Tuesday, January 17, 2017

You Are Mine by Janeal Falor [DNF review]

TL;DR misogynist society to the "~extreme~"
not on TBR
Kindle ebook downloaded for free via Bookbub 12/3/16
DNF 1/7/17

I was gonna stick this in a post with some other reviews of books I didn't finish, but I got significantly further in You are Mine than the others, so I figured it deserved its own post.

I decided to download You are Mine because it went pretty far into the dystopian genre, that women are literally just property and are only valued for having male children. (Usually dystopians don't go this drastic.) I was curious how this was going to be executed, and it was free, so I figured why not?
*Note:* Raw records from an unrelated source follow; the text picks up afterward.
Relaxed surfaces of AgHg2AlTe4 (I-4)

Miller indices refer to the conventional cell with roughly a = 6.4 Å, c = 12.7 Å. A slab's termination, or an adsorbate's site, needn't be the most stable one. Unless it was free, the lattice is the bulk crystal's, which may come from another functional.

A (001) slab (2 Ag, 2 Al, 4 Hg and 8 Te atoms), relaxed in r2SCAN+rVV10 with the first 6 atoms held:
16
Lattice="6.3725 0 0 0 6.3725 0 0 0 27.1635" pbc="T T F"
Te 4.658 1.529 11.945
Te 1.714 4.844 11.945
Hg 0 0 13.582
Ag 3.186 3.186 13.582
Te 1.529 1.714 15.218
Te 4.844 4.658 15.218
Ag 0 0 8.712
Te 1.978 1.699 8.771
Te 4.395 4.673 8.771
Hg 0 3.186 10.147
Al 3.186 0 10.366
Hg 3.186 0 16.681
Al 0 3.186 16.767
Te 5.157 1.459 18.434
Te 1.216 4.913 18.434
Hg 3.186 3.186 18.631

A (001) slab (2 Ag, 2 Al, 4 Hg and 8 Te atoms), relaxed in r2SCAN+rVV10 with the first 8 atoms held:
16
Lattice="6.3725 0 0 0 6.3725 0 0 0 25.5269" pbc="T T F"
Te 4.658 1.529 10.309
Te 1.714 4.844 10.309
Hg 0 0 11.945
Ag 3.186 3.186 11.945
Te 1.529 1.714 13.582
Te 4.844 4.658 13.582
Hg 3.186 0 15.136
Al 0 3.186 15.136
Te 1.089 0.926 7.148
Te 5.283 5.446 7.148
Al 3.186 0 8.727
Hg 0 3.186 8.826
Te 4.643 1.946 16.667
Te 1.73 4.427 16.667
Ag 0 0 16.813
Hg 3.186 3.186 19.875

A (102) slab (5 Ag, 5 Al, 10 Hg and 20 Te atoms), relaxed in r2SCAN+rVV10 with the first 8 atoms held:
40
Lattice="6.3725 0 0 0 18.0372 0 0 0 23.6082" pbc="T T F"
Te 4.715 6.834 11.709
Hg 0 0.013 11.824
Hg 0 4.522 11.824
Ag 0 9.032 11.824
Te 4.901 11.361 11.808
Al 0 13.541 11.824
Te 4.658 2.251 11.899
Te 4.844 15.681 11.881
Te 4.649 11.286 6.889
Te 4.845 2.157 6.966
Te 4.614 16.023 7.129
Te 4.527 6.783 7.362
Ag 5.724 13.613 7.806
Al 5.87 0.043 7.979
Hg 5.951 4.487 7.973
Hg 6.01 9.181 7.977
Ag 3.469 2.192 9.361
Hg 3.457 11.452 9.355
Te 1.578 0.086 9.481
Hg 3.184 15.64 9.534
Te 1.803 4.479 9.617
Al 3.131 6.759 9.571
Te 1.418 13.459 9.603
Te 1.783 9.001 9.703
Te 1.601 13.726 13.912
Te 1.769 -0.001 14.037
Hg 3.065 11.337 14.023
Al 3.162 2.244 14.115
Te 1.603 8.906 14.084
Te 1.606 4.378 14.16
Hg 3.418 6.499 14.198
Ag 3.531 15.836 14.353
Al 5.933 9.074 15.589
Hg 5.888 13.651 15.734
Hg 5.906 18.022 15.731
Ag 5.764 4.571 15.754
Te 4.437 2.282 16.36
Te 4.709 11.179 16.404
Te 4.802 7 16.568
Te 4.692 15.812 16.836

A (101) slab (6 Ag, 6 Al, 12 Hg and 24 Te atoms), relaxed in r2SCAN+rVV10 with the first 26 atoms held:
48
Lattice="7.8122 0 0 -2.6141 11.6368 0 0 0 31.5042" pbc="T T F"
Ag 5.213 1.161 11.476
Ag 0 6.979 11.476
Te 3.952 3.54 12.062
Te -1.261 9.358 12.062
Hg 1.307 2.906 12.901
Hg 3.906 8.724 12.901
Te 0.06 5.34 13.69
Te 2.66 11.159 13.69
Hg 5.213 4.651 14.327
Hg 0 10.469 14.327
Te 1.201 1.137 15.13
Te 3.8 6.956 15.13
Al 6.52 0.577 15.752
Al 1.307 6.396 15.752
Te 5.227 2.767 16.425
Te 0.014 8.585 16.425
Ag 2.614 2.322 17.177
Ag 5.213 8.14 17.177
Te 1.353 4.701 17.763
Te 3.952 10.519 17.763
Hg 6.52 4.067 18.603
Hg 1.307 9.885 18.603
Te 2.675 0.683 19.392
Te 5.274 6.501 19.392
Hg 2.614 5.812 20.028
Hg -2.599 11.63 20.028
Te -2.076 10.314 7.656
Te 2.749 4.382 7.953
Hg 3.568 1.95 8.603
Hg 3.961 8.924 8.976
Te 6.43 6.002 9.188
Hg 0.248 3.832 9.306
Te 1.457 11.159 9.472
Al -1.134 10.975 9.979
Al 4.108 5.241 10.093
Te 0.094 1.509 10.748
Te 2.647 7.371 10.709
Te 6.465 2.338 20.835
Te 1.13 8.129 20.777
Al 3.892 1.96 21.403
Al -1.318 7.336 21.586
Te 5.027 9.588 22.039
Te 2.771 4.12 22.233
Ag 0.05 4.219 22.341
Ag 2.241 9.955 22.42
Hg -0.708 10.891 23.062
Te 4.104 0.577 23.697
Te -1.231 6.126 23.736

A (105) slab (5 Ag, 5 Al, 10 Hg and 20 Te atoms), relaxed in r2SCAN+rVV10 with the first 16 atoms held:
40
Lattice="6.3725 0 0 -3.1863 17.1619 0 0 0 27.646" pbc="T T F"
Te -1.714 10.316 11.705
Ag 3.186 5.331 11.939
Te 4.844 0.173 12.242
Hg 0 12.433 12.532
Te 1.714 7.478 12.842
Hg 0 2.373 13.124
Te -1.658 14.602 13.337
Al 3.186 9.475 13.717
Te 4.658 4.401 14.075
Ag 0 16.577 14.309
Te 1.658 11.419 14.612
Hg 0 6.517 14.901
Te 1.714 1.563 15.212
Hg 3.186 13.619 15.494
Te 4.715 8.687 15.707
Al 3.186 3.56 16.086
Te 4.324 2.482 8.057
Ag 6.036 0.576 8.639
Te -1.778 15.874 9.223
Te 4.517 6.238 9.564
Al -0.727 3.942 9.687
Hg 3.141 0.718 10.027
Te 1.232 13.766 10.287
Ag 2.864 11.794 10.56
Te 1.442 3.335 10.903
Hg -0.415 7.818 11.179
Al 3.113 15.301 11.333
Te 1.341 15.572 16.427
Ag 0.241 10.54 16.868
Te 1.507 5.363 17.049
Hg -0.071 0.469 17.198
Hg 2.638 7.903 17.411
Te -1.486 12.657 17.536
Te 4.877 2.942 18.043
Al -0.124 14.696 18.513
Hg 3.114 1.148 18.913
Hg 2.521 12.054 19.087
Te 1.409 9.551 19.153
Te -1.905 16.481 19.483
Te 1.506 14.223 20.417

A (103) slab (3 Ag, 3 Al, 6 Hg and 12 Te atoms), relaxed in r2SCAN+rVV10 with the first 10 atoms held:
24
Lattice="6.3725 0 0 -3.1863 11.4933 0 0 0 24.5745" pbc="T T F"
Ag 3.186 6.193 10.298
Te 1.714 8.481 10.738
Al 3.186 10.615 11.182
Te 4.844 1.209 11.658
Hg 0 3.543 12.067
Te 4.658 5.723 12.579
Hg 0 7.965 12.952
Te -1.658 10.254 13.292
Ag 3.186 0.894 13.836
Te 1.714 3.181 14.277
Te 4.821 2.283 7.118
Te -1.684 6.448 7.909
Al -0.529 4.208 8.363
Te -1.939 11.021 8.914
Hg -0.57 8.624 9.112
Hg 3.256 1.478 9.23
Te 1.591 3.973 9.805
Al 3.135 5.403 14.738
Hg 2.72 10.524 15.067
Te 1.786 7.629 15.156
Hg -0.564 2.877 15.864
Ag -0.205 6.411 16.314
Te 4.344 0.597 16.468
Te 4.203 4.883 17.064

I hadn't set many expectations going in, so it didn't really fail me, but it definitely didn't try to impress me, either. It came off as a Western adaptation (read: travesty) of conservative, "oh so scary" Islamic countries, like Saudi Arabia. The restrictions and lack of human rights for women in You are Mine were based on vague reasons and I have so many unanswered questions -- where did the women's canon come from? What is this system of magic based on and when was it decided that it was only worthwhile to men? Why is there no mention of women learning to use it at all? This was actually the hardest to believe -- even in regions where groups like the Taliban have prevented girls from attending school, girls like Malala Yousafzai still pursued an education.

(I'm a geography major. I took AP Human Geo in high school and thoroughly enjoyed it. I'll admit I maybe nitpicked these cultural worldbuilding elements a little more than the average person would.)
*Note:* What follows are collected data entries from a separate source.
220
Lattice="5.8805 0 0 0 11.8044 0 0 0 56" pbc="T T F"
Pb 0.816 1.592 6.625
Pb 3.758 4.315 6.624
O 4.185 7.847 6.929
O 1.24 9.854 6.928
Pb 1.85 7.668 6.967
Pb 4.792 10.034 6.961
O 4.606 2.264 7.091
O 1.671 3.641 7.091
O 0.28 0.316 8.518
O 3.228 5.578 8.523
O 0.258 6.092 8.76
O 3.192 11.617 8.756
Zr 4.489 7.271 8.894
Zr 1.544 10.436 8.893
Zr 4.364 1.495 9.028
Zr 1.427 4.406 9.028
O 2.529 8.52 9.034
O 5.467 9.186 9.033
O 2.973 2.888 9.535
O 0.034 3.013 9.533
O 4.71 1.018 11.037
Pb 1.242 1.542 11.015
Pb 4.179 4.365 11.016
O 1.774 4.884 11.038
O 4.12 7.146 10.958
Pb 1.685 7.46 11.026
Pb 4.629 10.252 11.028
O 1.182 10.557 10.957
O 0.182 2.816 12.799
O 3.122 3.086 12.799
O 2.759 8.718 12.799
O 5.699 8.989 12.799
Zr 4.36 1.469 13.065
Zr 1.42 4.433 13.065
Zr 4.46 7.371 13.065
Zr 1.52 10.335 13.065
O 2.94 0 13.245
O 0 5.902 13.245
O 0 0 13.452
O 2.94 5.902 13.452
Pb 1.189 1.45 15.11
O 4.562 1.858 15.11
O 1.622 4.045 15.11
Pb 4.129 4.452 15.11
Pb 1.752 7.352 15.11
O 4.259 7.76 15.11
O 1.319 9.947 15.11
Pb 4.692 10.354 15.11
O 0 0 16.768
O 2.94 5.902 16.768
O 2.94 0 16.975
O 0 5.902 16.975
Zr 4.36 1.469 17.155
Zr 1.42 4.433 17.155
Zr 4.46 7.371 17.155
Zr 1.52 10.335 17.155
O 0.182 2.816 17.42
O 3.122 3.086 17.42
O 2.759 8.718 17.42
O 5.699 8.989 17.42
O 4.705 1.11 19.206
Pb 1.231 1.52 19.206
Pb 4.172 4.382 19.206
O 1.764 4.792 19.206
O 4.116 7.013 19.206
Pb 1.709 7.422 19.206
Pb 4.649 10.284 19.206
O 1.176 10.694 19.206
O 0.182 2.816 20.992
O 3.122 3.086 20.992
O 2.759 8.718 20.992
O 5.699 8.989 20.992
Zr 4.36 1.469 21.258
Zr 1.42 4.433 21.258
Zr 4.46 7.371 21.258
Zr 1.52 10.335 21.258
O 2.94 0 21.438
O 0 5.902 21.438
O 0 0 21.645
O 2.94 5.902 21.645
Pb 1.189 1.45 23.303
O 4.562 1.858 23.303
O 1.622 4.045 23.303
Pb 4.129 4.452 23.303
Pb 1.752 7.352 23.303
O 4.259 7.76 23.303
O 1.319 9.947 23.303
Pb 4.692 10.354 23.303
O 0 0 24.961
O 2.94 5.902 24.961
O 2.941 0 25.145
O 0 5.902 25.146
Zr 4.36 1.463 25.34
Zr 1.42 4.44 25.34
Zr 4.46 7.364 25.34
Zr 1.52 10.343 25.34
O 0.173 2.827 25.637
O 3.112 3.075 25.637
O 2.769 8.73 25.636
O 5.709 8.977 25.637
O 4.654 1.139 27.401
O 1.714 4.761 27.401
O 4.167 7.043 27.401
O 1.229 10.662 27.401
Pb 1.248 1.605 27.479
Pb 4.188 4.299 27.48
Pb 1.689 7.509 27.475
Pb 4.632 10.2 27.478
O 0.113 2.891 29.232
O 3.053 3.009 29.232
O 2.824 8.788 29.234
O 5.764 8.916 29.232
Zr 4.408 1.398 29.396
Zr 1.467 4.504 29.396
Zr 4.412 7.301 29.395
Zr 1.473 10.405 29.396
O 0.004 5.905 29.645
O 2.945 11.799 29.646
O 0.005 0.002 29.746
O 2.945 5.897 29.748
K 1.463 1.481 31.592
F 4.402 1.69 31.566
F 1.458 4.21 31.567
K 4.407 4.42 31.592
K 1.479 7.382 31.591
F 4.424 7.592 31.566
F 1.48 10.112 31.567
K 4.421 10.322 31.591
Zn 4.411 1.484 33.538
Zn 1.471 4.415 33.538
F 0.002 5.901 33.474
F 2.943 5.9 33.475
Zn 4.414 7.386 33.538
Zn 1.474 10.317 33.538
F 0.003 11.802 33.477
F 2.942 11.802 33.473
F 0 2.949 33.614
F 2.939 2.951 33.612
F 0.006 8.852 33.614
F 2.945 8.851 33.612
F 4.41 1.419 35.509
K 1.474 1.467 35.511
K 4.413 4.431 35.512
F 1.472 4.479 35.508
F 4.414 7.322 35.508
K 1.473 7.369 35.511
K 4.418 10.334 35.512
F 1.474 10.381 35.507
Zn 4.413 1.473 37.475
F 0.003 2.949 37.475
F 2.943 2.949 37.475
Zn 1.473 4.424 37.475
F 0.003 5.9 37.475
F 2.943 5.9 37.475
Zn 4.413 7.375 37.475
F 0.003 8.851 37.475
F 2.943 8.851 37.475
Zn 1.473 10.327 37.475
F 0.003 11.802 37.475
F 2.943 11.802 37.475
K 1.473 1.473 39.452
F 4.413 1.473 39.452
F 1.473 4.424 39.452
K 4.413 4.424 39.452
K 1.473 7.375 39.452
F 4.413 7.375 39.452
F 1.473 10.327 39.452
K 4.413 10.327 39.452
Zn 4.413 1.473 41.429
F 0.003 2.949 41.429
F 2.943 2.949 41.429
Zn 1.473 4.424 41.429
F 0.003 5.9 41.429
F 2.943 5.9 41.429
Zn 4.413 7.375 41.429
F 0.003 8.851 41.429
F 2.943 8.851 41.429
Zn 1.473 10.327 41.429
F 0.003 11.802 41.429
F 2.943 11.802 41.429
K 1.473 1.473 43.407
F 4.413 1.473 43.407
F 1.473 4.424 43.407
K 4.413 4.424 43.407
K 1.473 7.375 43.407
F 4.413 7.375 43.407
F 1.473 10.327 43.407
K 4.413 10.327 43.407
F 0 0.001 45.376
Zn 4.41 1.472 45.373
F 0.002 2.947 45.375
F 2.94 2.952 45.376
Zn 1.47 4.423 45.373
F 0 5.903 45.376
F 2.942 5.898 45.375
Zn 4.41 7.375 45.373
F 0.002 8.85 45.375
F 2.94 8.854 45.376
Zn 1.47 10.326 45.373
F 2.942 11.801 45.375
F 4.413 1.474 47.342
F 1.473 4.426 47.342
F 4.413 7.377 47.342
F 1.473 10.328 47.342
K 1.47 1.473 47.411
K 4.41 4.424 47.411
K 1.47 7.375 47.411
K 4.41 10.326 47.411
F 0.004 0.001 49.349
Zn 4.41 1.471 49.299
F 5.878 2.95 49.348
F 2.944 2.952 49.349
Zn 1.47 4.422 49.299
F 0.004 5.903 49.349
F 2.937 5.901 49.348
Zn 4.41 7.373 49.299
F 2.944 8.854 49.349
F 5.878 8.852 49.348
Zn 1.47 10.325 49.299
F 2.937 11.803 49.348

The strained slab of Pm-3m KZnF3(100) alone (60 F, 20 K and 20 Zn atoms), relaxed in r2SCAN+rVV10:
100
Lattice="5.8805 0 0 0 11.8044 0 0 0 32" pbc="T T F"
F 4.413 1.473 7.111
F 1.472 4.425 7.111
F 4.413 7.376 7.111
F 1.472 10.327 7.111
K 1.474 1.473 7.328
K 4.414 4.424 7.328
K 1.474 7.375 7.328
K 4.414 10.326 7.328
Zn 4.412 1.47 9.055
F 0.005 2.947 9.112
F 2.943 2.949 9.112
Zn 1.472 4.421 9.055
F 0.003 5.9 9.112
F 2.945 5.898 9.112
Zn 4.412 7.373 9.055
F 0.005 8.849 9.112
F 2.943 8.851 9.112
Zn 1.472 10.324 9.055
F 0.003 11.802 9.112
F 2.945 11.8 9.112
F 4.414 1.471 11.043
F 1.474 4.422 11.043
F 4.414 7.373 11.043
F 1.474 10.324 11.043
K 1.475 1.472 11.093
K 4.415 4.423 11.093
K 1.475 7.374 11.093
K 4.415 10.325 11.093
Zn 4.415 1.472 13.016
F 0.004 2.947 13.016
F 2.945 2.947 13.016
Zn 1.474 4.423 13.016
F 0.004 5.898 13.016
F 2.945 5.898 13.016
Zn 4.415 7.374 13.016
F 0.004 8.849 13.016
F 2.945 8.849 13.016
Zn 1.474 10.325 13.016
F 0.004 11.8 13.016
F 2.945 11.8 13.016
K 1.474 1.472 14.993
F 4.415 1.472 14.993
F 1.474 4.423 14.993
K 4.415 4.423 14.993
K 1.474 7.374 14.993
F 4.415 7.374 14.993
F 1.474 10.325 14.993
K 4.415 10.325 14.993
Zn 4.415 1.472 16.97
F 0.004 2.947 16.97
F 2.945 2.947 16.97
Zn 1.474 4.423 16.97
F 0.004 5.898 16.97
F 2.945 5.898 16.97
Zn 4.415 7.374 16.97
F 0.004 8.849 16.97
F 2.945 8.849 16.97
Zn 1.474 10.325 16.97
F 0.004 11.8 16.97
F 2.945 11.8 16.97
K 1.474 1.472 18.948
F 4.415 1.472 18.948
F 1.474 4.423 18.948
K 4.415 4.423 18.948
K 1.474 7.374 18.948
F 4.415 7.374 18.948
F 1.474 10.325 18.948
K 4.415 10.325 18.948
F 0.002 0 20.916
Zn 4.412 1.471 20.914
F 0.003 2.946 20.916
F 2.942 2.951 20.916
Zn 1.471 4.422 20.914
F 0.002 5.902 20.916
F 2.943 5.897 20.916
Zn 4.412 7.373 20.914
F 0.003 8.848 20.916
F 2.942 8.853 20.916
Zn 1.471 10.324 20.914
F 2.943 11.799 20.916
F 4.414 1.473 22.883
F 1.474 4.424 22.883
F 4.414 7.375 22.883
F 1.474 10.326 22.883
K 1.471 1.472 22.952
K 4.412 4.423 22.952
K 1.471 7.374 22.952
K 4.412 10.325 22.952
Zn 4.412 1.47 24.84
Zn 1.472 4.421 24.84
Zn 4.412 7.372 24.84
Zn 1.472 10.323 24.84
F 0.005 0 24.889
F 5.879 2.948 24.889
F 2.945 2.951 24.889
F 0.005 5.902 24.889
F 2.939 5.899 24.889
F 2.945 8.853 24.889
F 5.879 8.85 24.889
F 2.939 11.801 24.889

Likewise, it was also hard for me to believe that Serena was actually supposed to be from this world. Her characterization was inconsistent in the sense that she kept slipping up and questioning how their world worked, only to roll right along with something (or sometimes the same thing) a scene or two later. Or she would forget about certain customs / gender roles that should have been ingrained into her since birth (example: when she sat down in the doctor's chair in the first chapter or so).

I was theoretically gonna read this all the way through, but I wasn't enjoying it at all, so DNFing it seemed like a better option. And I will admit that it seems like I might be the minority, since I don't remember seeing many negative reviews on Goodreads.

TL;DR I couldn't buy the worldbuilding and that killed the reading experience for me.